Things don’t get better, they get worse. If you’re a writer, you’re really just a lonely creep who keeps odd hours, too shy, too down on himself to make an effort. You’re a traitor to your class. You should have been an academic, but instead you basically bit that hand that tried to feed you, and went off in your own stubborn direction that’s not going to get you anywhere at all.
Robert Frost, he had it right. You’re going to be walking alone in a dark wood a lot of the time, up a strange path, and guess what, it’s lonesome and it’s not good for your sanity.
So you thought you had talent. You thought you had all kinds of talents. You thought your particular talent at writing would be recognized. You thought they’d invite you back to teach, a retirement plan. You wanted to teach. You didn’t know how. You didn’t try. Except in some Jesus suffering way, turning the cheek, bowing, putting yourself through real pains.
But look at your life as it actually is. It’s nothing but fuck-ups.
You get so ashamed of what you’ve done with your life, you don’t even want to talk to anyone, old friends, pretty girls you wait next to for the light to change.

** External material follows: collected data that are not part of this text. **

DFT results

LaAg2AlS4 (space group I222) / r2SCAN / volume: 22 Å³/atom
ZrWTeO8 (space group P1) / r2SCAN / bulk modulus: 105 GPa
Pd5Tl2Ge (space group Pbam) / r2SCAN / net magnetic moment: 0.0 μB/atom
TiCu24Al7 (space group Fm-3m), isolated Ti impurity / r2SCAN (remark: with the Ti on Cu) / heat of solution of the dopant: -0.01 eV / heat of solution of the dopant at saturation: 0.60 eV / change of volume by one atom of the dopant: 6.5 Å³ / binding energy of the dopant with a vacancy: -0.24 eV
spinel MnTi2O4 (111) / r2SCAN / surface energy: 1.3 J/m2
Cs2CrO4 (cesium chromate) (space group Pnma) / r2SCANh / formation energy: -2.1 eV/atom; vs measured: formation enthalpy = -2.116 eV/atom (orthorhombic)
CsAs3O6 (space group P-1) / HSE06 / volume: 21 Å³/atom
CoPd2Pt2 (space group R-3m) / r2SCAN / volume: 14 Å³/atom
Sc2GeO5 (space group P-1) / r2SCAN / bulk modulus: 130 GPa
BaLaNiPaO6 (space group Pc) / r2SCAN+U / calculated least direct gap: 3.13 eV / calculated band gap with spin-orbit coupling: 2.89 eV
NiPtPb3 (space group Pnma) / PBEsol / shear modulus: 27 GPa / Young's modulus: 73 GPa
Sc5Pd4Pt5ZnSn4 (space group P3m1) / r2SCAN / formation energy: -0.9 eV/atom
TiW3 (space group Cmcm) / r2SCAN / bulk modulus: 258 GPa
Ti3H (space group P-3m1) / r2SCAN / density: 4.47 g/cm³ / energy above competing phases: 55 meV/atom / cohesive energy: 4.25 eV/atom / states at Fermi level: 0.69 per eV per atom
GaSi4Te (space group R3m) / the RPA on parting layers (on PBEsol's orbitals, with r2SCAN+D4's spacing and relaxation) / exfoliation energy by the RPA: 12.2 meV/Å²
SbAsS3 (space group Pnma) / r2SCAN+rVV10 / net magnetic moment: 0.0 μB/atom
LiCu2Al (space group Fm-3m) / r2SCAN / shear modulus: 49 GPa / Young's modulus: 127 GPa
Ba4Mn3Po(PO4)8 (space group C2/m) / r2SCAN+U (remark: the magnetic order is undecided) / largest atomic moment: 2.63 μB / magnetisation: 0.05 T / lead of parallel spins over the best other order: -3 meV per magnetic atom
Rb7Mo3O13 (space group P-1) / r2SCAN+U / density: 3.72 g/cm³ / energy above competing phases: 38 meV/atom
fresnoite-type Tl2V3O8 / r2SCAN+U / shear modulus: 17 GPa / Young's modulus: 46 GPa
ilmenite sodium niobate / HSE06+D3 / calculated least direct gap: 5.79 eV / calculated band gap with spin-orbit coupling: 5.79 eV / density: 4.41 g/cm³ / energy above competing phases: 8 meV/atom; vs measured: NaNbO3 (Pbcm): smallest direct gap = 4.45 eV (295 K, spectroscopic ellipsometry), band gap = 3.4 eV (approximate typical value); NaNbO3 (orthorhombic, Pbcm): density = 4.55 g/cm³
InPaO3 (space group R3m) / r2SCAN+rVV10 / shear modulus: 40 GPa / Young's modulus: 106 GPa
TlAg2InS4 (space group I-4), neutral silver vacancy (VAg), silver chemical potential at its upper limit / r2SCAN+rVV10 / formation energy: 1.0 eV
BaCe2Ir5 (space group R-3m) / r2SCAN / density: 11.06 g/cm³ / energy above competing phases: 84 meV/atom / cohesive energy: 6.31 eV/atom / states at Fermi level: 1.10 per eV per atom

Don’t even want to show your face.
Everything’s against you if you’re a writer, and you just have to make do with that. It’s an odd life. And why should anyone else listen to you? By what right, why should people bother to read you?
It is a lie, this job I do. For twenty years I’ve done it, just being plain raw nice to people, to a lot of people. But where does it leave you? It leaves you a pariah. Down and out. When’s it my turn, you wonder.
A college girl you honestly liked suggested you were some kind of a stalker, forget it, you’ll be fighting yourself the rest of you life. The voice that tells you that you’re a creep insidiously pokes at you. You do wonder, what did I do to deserve this? Was it me? Why am I afraid now of my own shadow? A bum, confused, hurt, overly sensitive, stubborn, weird, yes, but not a stalker, I’d like to think. Or do I kid myself.
Then some nice woman, a dermatologist attending to a scar, is remotely kind to you and you almost want to cry.
Saturday night, and this writer has to go to work. And even then, he’ll never ever get ahead.